Rebased after adding AVX tests to shrink_vmul.ll

craig.topper accepted this revision.Dec 27 2017, 12:38 PM

LGTM

I didn't realize when I made that avx comment that shrink vmul only applies to pre-sse4.1

This revision is now accepted and ready to land.Dec 27 2017, 12:38 PM
This revision was automatically updated to reflect the committed changes.

LGTM

I didn't realize when I made that avx comment that shrink vmul only applies to pre-sse4.1

Thanks - I'm wondering whether we should try to use MADD for SSE41+ targets as well - realistically v2Xi16 multiplies are always going to be faster than vXi32 (1cy or more latency saving according to Agner). Similar to your avx512 vXi64 multiply patches I guess.

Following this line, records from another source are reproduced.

Q: What does PET-OMat-S (machine-learned potential) give for In5P3Sb2 in R3m?
A: The compression modulus is 45 GPa.

Task: estimate the GGA-PBE result for a (100) slab of monoclinic cobalt monogermanide (5.8 Å thick film) (remark: doubtful: the average over energy may be far from the value at the Fermi level itself, and can even change the other way).
Answer: density of electronic states g(E) within roughly 0.2 eV on either side of the Fermi level 0.870 states/eV per atom

Task: estimate the GGA-PBEsol result for a (110) film of GaBi (about 11 Å thick, with Sb for the outermost Bi).
Answer: computed bandgap energy 0.0 eV

Task: estimate the GGA-PBE result for Pd in Fm-3m.
Answer: cell parameter a 3.939 angstrom, ρ 11.56 g/cm3, mean NN distance 2.786 angstrom and minimum interatomic distance 2.786 angstrom
In the lab, it shows a = 3.89 Å (fcc, 298 K) and a density of 11.97 g/cm³ (cubic, 273.15 K).

Task: estimate the PET-OMAD-S+D3(BJ) (machine-learned potential) result for the (100) surface of CsRbSe in P4/nmm (8.6 Å film).
Answer: γ_surf 0.4 J/m²

Task: estimate the DFT-LDA result for a neutral S interstitial in WMoS2Se2 in P-6m2 (24-atom cell).
Answer: computed largest eigenvalue gap in the neighborhood of the Fermi level 0.336 eV and computed energy gap between occupied and unoccupied states 0.336 eV
In the lab, WMoS2Se2 (alloy, P63/mmc) shows an optical gap of 1.74 eV (nanostructure, UV-Vis absorbance).

Q: What does GGA-PBEsol give for a (001) slab of iron (Fe) in Fm-3m (10.3 Å thick film) (remark: doubtful)?
A: The mean NN distance is 2.339 angstrom, the extent of the slab's atomic coordinates along the surface normal is 8.385 angstrom and the minimum interatomic distance is 2.330 angstrom.

Task: estimate the r²SCAN result for HfTiSn2O8 in P3m1 (remark: doubtful: it includes the strain energy of another functional's geometry).
Answer: formation energy from the elements -2.4 eV per atom

Task: estimate the r2SCAN+rVV10 result for RuCoNi in P21/m.
Answer: net spin moment 0.9 μB per atom

Q: What does r2SCAN+D3(BJ)-ATM give for BaLi2GeSe4 in I-42m?
A: The volume is 25 Å^3/atom.

Q: What does r²SCAN give for a (0001) slab of SiGe in R-3m (12.9 Å film with H-terminated surfaces)?
A: The computed smallest valence-to-conduction band gap at the same k-point is 1.305 eV.

Task: estimate the GGA-PBEsol result for the (10-10) surface of AuCuSb2 in P-3m1 (7.4 Å film).
Answer: mean NN distance 2.623 angstrom, extent of the slab's atomic coordinates along the surface normal 5.866 angstrom and minimum interatomic distance 2.578 angstrom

Q: What does r2SCAN on HSE06 geometries give for a Vac_O-N_O pair in m-ZrO2 (charge 0, spin 1/2, on the O site with 4 Zr at a mean 2.21 Å and the O site with 3 Zr at a mean 2.09 Å, about C1 symmetry, nucleus: Zr with 5 O at 2.09 to 2.18 Å and 1 N at 2.12 Å, 4.14 Å from the atom with the most spin) (remark: hardly checked against measurements for such a metal; much of the isotropic part may be the PAW potential's error; the isotropic part is numerically unsure by about 3 MHz; the orbital term is left out, and may be large; the isotropic part lacks core polarization; in a test radical the isotropic part was over 25% off the all-electron value)?
A: The ⁹¹Zr isotropic hyperfine coupling constant is -32.7 MHz.

Task: estimate the DD-PBE0 on HSE06 geometries result for Fe_Hf in ordered Hf0.5Zr0.5O2 [Pc, #7] (polar orthorhombic phase, Hf and Zr in alternate (001) planes, charge -1, spin 5/2, about C1 symmetry, nucleus: Zr with 7 O at 2.02 to 2.29 Å, 3.59 Å from the atom with the most spin) (remark: hardly checked against measurements for such a metal; the isotropic part is numerically unsure by about 3 MHz; the isotropic part lacks core polarization).
Answer: ⁹¹Zr isotropic hyperfine coupling constant -1.47 MHz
When monoclinic Ra3SrCa2Se3Te3 (Cm) is calculated with r²SCAN, the relative permittivity εr (electronic contribution, averaged over directions) is 5.220 and the isotropically averaged refractive index n(λ → ∞) is 2.285.

When K2GeBr4 (C2/m) (+0.5% biaxial strain in the (001) plane) is calculated with r2SCAN+D3(BJ), the relative permittivity εr (electronic contribution, averaged over directions) is 3.708 and the isotropically averaged refractive index n(λ → ∞) is 1.925.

Calculated properties

tetragonal PtNiS2 (P41, #76) | PET-MAD, harmonic, on a structure that the potential relaxed and DFT didn't | wavenumber of the lowest-lying q = 0 optical phonon computed with an ML potential (negative for an unstable mode) 47 cm^-1 | MLIP highest zone-center phonon frequency without the non-analytical correction 453 cm^-1 | MLIP-predicted frequency of the softest cell-doubling mode (negative for an unstable mode) 28 cm^-1 | most negative phonon frequency (MLIP, 0 if no imaginary modes) 0 cm^-1 | phonon ω_max (MLIP) 453 cm^-1 | MLIP-predicted mean phonon wavenumber 260 cm^-1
Simulation summary

* BaPd2As2 (space group I4/mmm, tetragonal), (0 0 1) surface: r2SCAN surface energy per unit area 0.90 J m⁻²
* Mn15GeO4F24 (space group Cm, monoclinic): r²SCAN+U magnetization M 0.00 μ_B/atom
* TaW3 (space group Fm-3m): r²SCAN+rVV10 bulk modulus B 298 GPa
* YTiSi (space group P4/nmm, tetragonal), (0 0 1) surface: r²SCAN+rVV10 E_vac − E_F 3.00 eV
Simulation summary

## hexagonal Sb₃Se₄ (space group P6₃/m)
HSEsol results
mean atomic volume: 26.7 Å³/atom

## rock-salt TiC (space group Fm-3m)
MS-B86bl results
mean atomic volume: 10.2 Å³/atom
experimental value: volume = 10.13 Å³/atom (diffraction)

## hexagonal Na₃Sc₃Ga₂N₆ (space group P-6), under biaxial strain of +1.6% in the (0001) plane
r2SCAN meta-GGA results
mean atomic volume: 13.7 Å³/atom

## rhombohedral Zr₂Mo₂CrC₅ (space group R3m), under uniaxial strain of +2% in the [0001] direction
SevenNet-l3i5 (machine-learned potential) results
mean atomic volume: 11.1 Å³/atom

## rhombohedral CdI₂ (space group R-3m)
HSE06+D3(BJ) results
mean atomic volume: 34.1 Å³/atom
experimental value: CdI2 (P3m1): volume = 35.47 Å³/atom (diffraction)

## monoclinic MnAu₃In (space group P2₁/m)
SevenNet-0 (machine-learned potential) results
mean atomic volume: 18.3 Å³/atom

## cubic K₂TaRuO₆ (space group Fm-3m)
DFT (PBEsol) results
remark: not the ground state; doubtful
mean atomic volume: 12.1 Å³/atom

## orthorhombic Cu₆Pd₂Sn₃Sb (space group Pmm2)
DFT (PBEsol) results
mean atomic volume: 17.0 Å³/atom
Simulation summary

1. Ni2PbSc2 (041) [Cmmm, #65], spin-paired calculation: r2SCAN meta-GGA vacuum work function 3.85 eV
2. Co4Fe3Mn [Im-3m, #229]: r2SCAN meta-GGA total magnetic moment per atom 2.36 Bohr magnetons per atom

Calculated properties

[r2SCAN meta-GGA] BaMg₄In₂ (space group No. 136): D(EF) = 0.61 per eV per atom
[r2SCAN meta-GGA] YPd₂Cu (space group No. 139): D(EF) = 0.28 per eV per atom
[r2SCAN meta-GGA] ScHf4Zr3N8 (space group R-3m): D(EF) = 0.30 per eV per atom
[r2SCAN meta-GGA] Pd₄AlGe (space group No. 26): D(EF) = 0.22 per eV per atom
[r2SCAN meta-GGA] ZrPt₆Zn (space group No. 123): D(EF) = 0.66 per eV per atom
[r2SCAN meta-GGA] Sc₂CrRu₅B₂ (space group No. 127): D(EF) = 0.61 per eV per atom
[r²SCAN+U+rVV10] CsMn₂GeI₈ (space group No. 12): D(EF) = 0.14 per eV per atom
[r2SCAN meta-GGA] YbAs (space group Fm-3m): D(EF) = 2.26 per eV per atom
[r2SCAN meta-GGA] Y₂NiAu (space group No. 11): D(EF) = 0.61 per eV per atom
[r2SCAN meta-GGA] Ra3CoN3 (space group P63/m): D(EF) = 0.59 per eV per atom
[r2SCAN meta-GGA] ScNbGe (space group No. 129): D(EF) = 0.45 per eV per atom
[r2SCAN meta-GGA] CuSnP (space group P-6m2): D(EF) = 0.23 per eV per atom
[r2SCAN meta-GGA] Pt₂RhIn (space group No. 123): D(EF) = 0.84 per eV per atom
[r2SCAN meta-GGA] Sr₃AlSi₃ (space group No. 12): D(EF) = 0.24 per eV per atom
[r²SCAN+U] BaSrNiO₄ (space group No. 107): D(EF) = 0.59 per eV per atom
[r2SCAN meta-GGA] BaSrCuGeSi₂ (space group No. 69): D(EF) = 0.15 per eV per atom
[r2SCAN meta-GGA] Y₂Si₃ (space group No. 44): D(EF) = 0.26 per eV per atom
[r2SCAN meta-GGA] Mg3Rh2Pd (space group Cmmm): D(EF) = 0.38 per eV per atom
[r2SCAN meta-GGA] Y₄MgAg₃ (space group No. 47): D(EF) = 0.70 per eV per atom
[r2SCAN meta-GGA] Ni₁₂IrZn₃ (space group No. 123): D(EF) = 0.78 per eV per atom
[r2SCAN meta-GGA] RuPtAl₂ (space group No. 123): D(EF) = 0.14 per eV per atom
[r2SCAN meta-GGA] Y₂ZnIn₃ (space group No. 25): D(EF) = 0.45 per eV per atom
[r2SCAN meta-GGA] Ba₂Mg₁₂Al₇ (space group No. 147): D(EF) = 0.46 per eV per atom
[r2SCAN meta-GGA] LaZrIr (space group P4/nmm): D(EF) = 1.10 per eV per atom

I'm wondering whether we should try to use MADD for SSE41+ targets as well

Yes, absolutely. Look for alternatives to PMULLD whenever possible except with -march=sandybridge / ivybridge, or KNL.

PMADDWD has twice the throughput (and half the latency) of PMULLD on Haswell and Skylake. (Although Skylake does have vector-integer multiply on two ports, so PMULLD is 10c latency, 1c throughput). PMULLD is also half throughput on Core2 (4 uops) and Nehalem (2 uops).

On Jaguar it's half-throughput like on Haswell. On Silvermont, it's 7 uops with 11c throughput (11x worse than PMADDWD).

On Ryzen, they're both single-uop, but PMADDWD has 3c instead of 4c latency, and 1c instead of 2c throughput. Same thing on Bulldozer-family: 4c vs. 5c latency, and 1c vs. 2c throughput.

PMULUDQ (widening multiply of the even elements) is usually as fast as PMADDWD, but 32-bit low-half PMULLD multiply is slow on everything except Intel Sandybridge / Ivybridge, and KNL. The throughput penalty is at least a factor of 2 on CPUs other than those.